> [Exercise brief]:
According to the passage on the UK Slow Food Chef Alliance, who is the founding chef and spokesperson of the Alliance?

> [Text section]:
_____

And to help spread the word and maintain the foods, the UK Slow Food Chef Alliance plays an important role in bringing producers and chefs together to promote unique and seasonal ingredients. The founding chef and spokesperson of the Alliance is Irish-born Richard Corrigan of Corrigan’s in Mayfair and Bentley’s on Swallow Street. “Richard’s perfect for this role,” says Cat. “He totally espouses our ethos and believes in using seasonal produce in his recipes. He’s fantastic at promoting small artisan producers in every possible way. I feel very privileged to have Richard’s support.”
When Cat rushed into Richard’s restaurant on a particularly busy day of back to back meetings with various supporters, she was in panic mode as she’d failed to prepare a dessert for her evening guests. She asked him for some pastry to make one, but also to make a quiche. “Richard rustled up what he could spare before that evening’s service,” she giggles, “but I stupidly mixed the pastry up and made the quiche with the sweet pastry and the dessert with the salty one. No one said a word at dinner that night which was incredibly polite as nothing really tasted as it should have!”

_____

> [Information given]:
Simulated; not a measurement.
{"formula": "CeTa3O9", "space_group": "C2/m", "property": "magnetic ground state among collinear orders", "method": {"name": "r²SCAN+U (U = 1 eV on Ce)", "program": "dft", "known_error": "On oxides and halides of Ce and uranium we have tested it on only two measured magnets, which are too few to give its error."}, "notes": ["The moments are spins alone, and a site's is that within a sphere whose radius is about 0.4 of its atom's shortest bond.", "The values with spin–orbit coupling rest on a further run, with no atom moved and the spins started along c. All the others leave it out. A small change in Ce's spin doesn't show that the coupling matters little.", "A real form can lie above another if it is made at high pressure or temperature. DFT can also misrank two forms, as r²SCAN puts rutile above anatase, and hcp Co above bcc.", "The electrons with a U may settle in several states, and this is the lowest that a search found in this cell. The moment on Ce is the spin alone, without the orbital moment, which opposes the spin and is usually larger.", "In our tests on UO₂, CeO₂ and CeF₃, the gap in r²SCAN+U was about 1 to 3 eV too narrow (against the measured gaps in Chen and Kaltsoyannis, J. Phys. Chem. C 126, 11426, 2022; Lukens et al., Chemical Science, 2023; and Itoh et al., Journal of Luminescence, 2009)."], "caution": "Some of these results are doubtful; see the notes after them.", "values": {"magnetic_order": "antiferromagnetic", "kind_of_order_is_decided_in_this_method": false, "net_moment_μB_per_formula_unit": 0.0, "site_moments_μB": {"Ce": [0.94, -0.94]}, "with_spin_orbit": {"sizes_of_spin_moments_μB": {"Ce": 0.93}}, "without_it_on_the_same_k_points": {"sizes_of_spin_moments_μB": {"Ce": 0.94}}, "list_of_orders": [{"order": "the ground state's order (spins opposed in all of the Ce–Ce pairs at 3.88 Å, all at 5.97 Å and none at 6.60 Å)", "energy_meV_per_magnetic_atom": -0.4}, {"order": "spins opposed in all of the Ce–Ce pairs at 3.88 Å, all at 5.97 Å and all at 6.60 Å", "energy_meV_per_magnetic_atom": -0.4}, {"order": "spins opposed in all of the Ce–Ce pairs at 3.88 Å, none at 5.97 Å and all at 6.60 Å", "energy_meV_per_magnetic_atom": -0.4}, {"order": "spins opposed in all of the Ce–Ce pairs at 3.88 Å, none at 5.97 Å and none at 6.60 Å", "energy_meV_per_magnetic_atom": -0.4}, {"order": "parallel spins", "energy_meV_per_magnetic_atom": 0}]}, "structure": {"cell": {"a": 12.444, "b": 7.642, "c": 6.598, "beta": 93.45}, "sites": [["Ce", "4i", 0.2402, 0, 0.5472], ["Ta", "4e", 0.25, 0.25, 0], ["Ta", "8j", 0.0319, 0.2491, 0.2623], ["O", "4i", 0.0376, 0, 0.2285], ["O", "4i", 0.2318, 0, 0.9254], ["O", "4i", 0.4331, 0, 0.7064], ["O", "8j", 0.0912, 0.2324, 0.5653], ["O", "8j", 0.0918, 0.2819, 0.9515], ["O", "8j", 0.2054, 0.2154, 0.2765]], "relaxed_in": "r²SCAN+U (U = 1 eV on Ce)", "starting_structure": "a measured one from the Crystallography Open Database"}, "ground_state": {"method": "r²SCAN+U", "program": "dft", "energy_above_hull_meV_per_atom": 7}, "notes_on_the_results": {"notes": ["By their coarse meshes of k-points, the list's energies can be several meV off.", "The lowest orders that were compared lie within 1 meV per magnetic atom of each other, so in this method the crystal would order only below about 10 K, if at all, unless other pairs of spins couple more strongly.", "The crystal lies 7 meV per atom above another structure of this formula, one built by analogy with a form of NdTa₃O₉, in space group P2_1/m.", "The magnetic order is undecided, since the lowest states are too close to rank with confidence. One of them has a net moment of 1.0 μB per formula unit, and the values are for another. Spins are opposed in all of the Ce–Ce pairs at 3.88 Å. The spins form alternating (110) layers, 3.1 to 3.4 Å apart.", "This is the lowest state found from 13 collinear starts. The list's distances and energies, per Ce, are from rougher runs with fewer k-points, on the structure relaxed from parallel spins. With the full k-points, and relaxed only where that promised a gain, this state lies 0.4 meV per Ce below parallel spins. Relaxing this order promised next to no gain, so its structure is the one to which the parallel start relaxed. The gap depends on the order: in r²SCAN+U and on the same k-points, another state, with a net moment of 1.0 μB per formula unit, has a gap that is 0.09 eV narrower. The list leaves out further states, from −0.2 up."]}}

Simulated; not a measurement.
{"series": "Adsorption of the hydrogen halides on Ge(100)-(2×1), with one Cl on each dimer atom, beyond DFT", "what_changes": "the halogen", "about": "These values are gathered from the members' own records, and the series may have further members that aren't given here. A pair of members is compared in the methods that have both. The methods disagree on it if two put it in opposite orders, each by more than any stated margin, and it's otherwise too close to tell if one is within that margin. Signs are counted likewise. A percentage is null where the mean size is within the margin. Agreement between methods doesn't show that they're right.", "quantities": [{"quantity": "adsorption energy, in eV", "methods_and_checks": ["Plane-wave PAW DFT, with one adsorbate in a periodic slab's cell. A learned potential proposed the poses, r²SCAN+rVV10 relaxed the best, and the other functionals took its lowest structure, which they relaxed again on metals and left as it was elsewhere, so another form may be lower in them. Each value is for the lowest structure found in which the adsorbate stays whole, counted from the clean slab and the free adsorbate, and is negative for binding. A member that reacted in every start has no such value, and is missing. Reactions weren't searched for and no barrier was calculated, so a member with no remark on a lower product may be only metastable too. Members can also differ in their cell, as each one's coverage shows, and unlike surfaces in their slab's thickness and in how fully they're ended. The methods beyond DFT are single points on r²SCAN+rVV10's structures. The RPA takes the whole slab and PBEsol's orbitals, and rSE adds renormalised single excitations. A CCSD(T)-corrected value is RPA+rSE's on the slab, or failing that r²SCAN+rVV10's, plus CCSD(T)'s difference from it on a capped cluster."], "members": [{"member": "HF", "note": "0.8 per nm²; hydrogen-bonded, reaching below the outermost atoms; in r²SCAN+rVV10 its class is unchecked against measurements; in RPA+rSE its class is unchecked against measurements", "RPA+rSE": -0.42, "RPA": -0.26, "r²SCAN+rVV10": -0.45, "rev-vdW-DF2": -0.34, "RPBE-D3": -0.23, "HSE06-D3": -0.32, "ωB97M-V": -0.44}, {"member": "HCl", "note": "0.8 per nm²; no bond to the surface; in r²SCAN+rVV10 its class is unchecked against measurements; in RPA+rSE its class is unchecked against measurements", "RPA+rSE": -0.16, "RPA": -0.12, "r²SCAN+rVV10": -0.16, "rev-vdW-DF2": -0.14, "RPBE-D3": -0.14, "HSE06-D3": -0.16, "ωB97M-V": -0.15}], "agreement": {"margin": 0.05, "all methods": {"on_each_member's_sign": {"agree": 2, "disagree": 0}, "on_each_pair's_order": {"agree": 1, "disagree": 0}}, "RPA against RPA+rSE": {"on_each_member's_sign": {"agree": 2, "disagree": 0}, "on_each_pair's_order": {"agree": 1, "disagree": 0}, "mean_difference": 0.1, "mean_absolute_difference_as_percent_of_the_mean_size": 34.5, "mean_absolute_difference_in_changes_between_members_as_percent_of_their_mean_size": 46.2}, "r²SCAN+rVV10 against RPA+rSE": {"on_each_member's_sign": {"agree": 2, "disagree": 0}, "on_each_pair's_order": {"agree": 1, "disagree": 0}, "mean_difference": -0.015, "mean_absolute_difference_as_percent_of_the_mean_size": 5.2, "mean_absolute_difference_in_changes_between_members_as_percent_of_their_mean_size": 11.5}, "rev-vdW-DF2 against RPA+rSE": {"on_each_member's_sign": {"agree": 2, "disagree": 0}, "on_each_pair's_order": {"agree": 1, "disagree": 0}, "mean_difference": 0.05, "mean_absolute_difference_as_percent_of_the_mean_size": 17.2, "mean_absolute_difference_in_changes_between_members_as_percent_of_their_mean_size": 23.1}, "RPBE-D3 against RPA+rSE": {"on_each_member's_sign": {"agree": 2, "disagree": 0}, "on_each_pair's_order": {"agree": 1, "disagree": 0}, "mean_difference": 0.105, "mean_absolute_difference_as_percent_of_the_mean_size": 36.2, "mean_absolute_difference_in_changes_between_members_as_percent_of_their_mean_size": 65.4}, "HSE06-D3 against RPA+rSE": {"on_each_member's_sign": {"agree": 2, "disagree": 0}, "on_each_pair's_order": {"agree": 1, "disagree": 0}, "mean_difference": 0.05, "mean_absolute_difference_as_percent_of_the_mean_size": 17.2, "mean_absolute_difference_in_changes_between_members_as_percent_of_their_mean_size": 38.5}, "ωB97M-V against RPA+rSE": {"on_each_member's_sign": {"agree": 2, "disagree": 0}, "on_each_pair's_order": {"agree": 1, "disagree": 0}, "mean_difference": -0.005, "mean_absolute_difference_as_percent_of_the_mean_size": 5.2, "mean_absolute_difference_in_changes_between_members_as_percent_of_their_mean_size": 11.5}}}]}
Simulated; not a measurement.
{"formula": "Sb2O5", "space_group": "Cmmm", "property": "refractive index and optical absorption", "method": {"name": "r²SCAN by independent particles, moved to HSE06's gap, without excitons, local fields, phonons or spin–orbit coupling", "program": "dft", "known_error": "In our tests on 54 crystals with direct gaps over 1.2 eV, it missed the refractive index measured below the gap by 3% on average, while Abbe numbers were about a quarter too high, and absorption near the edge was often only half the measured."}, "notes": ["If p, d or f levels of Sb form a band edge, spin–orbit coupling mixes them, which can brighten a weak or forbidden transition, though not one that parity forbids, and can shrink the spread between polarisations.", "The onsets share the error of HSE06's gap. In our tests on 31 oxides and halides of Zn, Cd, Ga, In, Ge, Sn or Sb, HSE06's gap was nearly always narrower than the measured one, by 0.55 eV on average."], "caution": "Some of these results are doubtful; see the notes after them.", "structure": {"cell": {"a": 3.906, "b": 12.808, "c": 3.787}, "sites": [["Sb", "4i", 0, 0.1479, 0], ["O", "2a", 0, 0, 0], ["O", "4i", 0, 0.3124, 0], ["O", "4j", 0, 0.1523, 0.5]], "relaxed_in": "r²SCAN", "starting_structure": "a calculated one from the Materials Project"}, "values": {"refractive_index_at_long_wavelengths": 1.9, "electronic_permittivity": 3.6, "refractive_index_at_589_nm": 2.03, "refractive_index_at_589_nm_by_polarisation": {"along a": 2.04, "along b": 2.06, "along c": 1.99}, "birefringence_at_long_wavelengths": 0.033, "birefringence_at_589_nm": 0.073, "abbe_number": null, "onset_of_direct_absorption_at_1_per_μm_eV": 2.16, "onset_above_band_gap_eV": 0.88, "onset_of_direct_absorption_at_10_per_μm_eV": 4.45, "direct_absorption_at_589_nm_per_μm": 0.51, "efficiency_of_an_ideal_solar_cell_0.5_μm_thick_by_direct_absorption_percent": 9.9}, "measured": ["Measured on Sb2O5 (C2/c): refractive index 2 (at 589 nm).", "Measured on Sb2O5 (phase not stated): refractive index 2 (mean index)."], "ground_state": {"method": "r²SCAN", "program": "dft", "energy_above_hull_meV_per_atom": 90, "magnetic_order": "none"}, "notes_on_the_results": {"notes": ["Every transition is moved up by 1.00 eV, which makes the least direct gap 2.06 eV, as in HSE06. The band gap in HSE06 is 1.28 eV, and without phonons nothing is absorbed between the two.", "The transition across r²SCAN's least direct gap, at Γ, is weak: its Kane energy 2|p|²/m is 0.65 eV, as a mean over polarisations (2.0 along a, 0.00 along b and 0.00 along c). The first transition at that point whose mean Kane energy is 1 eV or more lies 0.98 eV higher.", "Some polarisation reaches 1 per μm at 2.08 eV, and at 2.53 eV all of them do, a spread of 0.45 eV. By axis, it is first reached at 2.08 eV along a, 2.16 eV along b and 2.53 eV along c.", "Light of 589 nm lies above the direct gap, so the index there is the real part of a complex one, which we haven't tested and which can change fast with the wavelength. The mean index rises by 0.0499 from 656 to 486 nm, for an Abbe number of 20.7, which doesn't count, since the crystal absorbs at or near those wavelengths.", "Sunlight (AM1.5G) offers 36.2 mA/cm² above the band gap of 1.28 eV, of which a film 500 nm thick on a mirror, with no reflection at its front, absorbs 11.3 by direct transitions. With only the radiative loss of a perfect absorber with that gap, a film's efficiency would be 9.9%. With so indirect a gap a real film also absorbs with a phonon's help, as silicon does, and could be far more efficient.", "The remaining notes are on the crystal's structure and ground state.", "The crystal's relaxation began in space group Pmmn with 14 atoms in the primitive cell, and ended within 0.03 Å of the higher symmetry of space group Cmmm.", "The crystal lies 90 meV per atom above another structure of this formula, a measured one (COD 9011205) in space group C2/c.", "In r²SCAN, a gap as narrow as this crystal's is often half the real one, or less."]}, "run_times": {"this_property": ["HSE06 single point with band energies (7 atoms, 189 k-points, bands at 5 k-points): 13 s on 16 vCPUs (AMD EPYC).", "r²SCAN single point with independent-particle optics (7 atoms, 336 k-points, 168-point k-mesh for the optics, 52 bands, k·p interpolation between the k-points): 22 s on 4 vCPUs (AMD EPYC).", "r²SCAN single point with independent-particle optics (7 atoms, 336 k-points, 1 k-point for the optics, 10 empty bands): 9 s on 4 vCPUs (AMD EPYC).", "Together these used 5.5 vCPU-minutes."]}}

_____

> [Solved problem]:
Richard Corrigan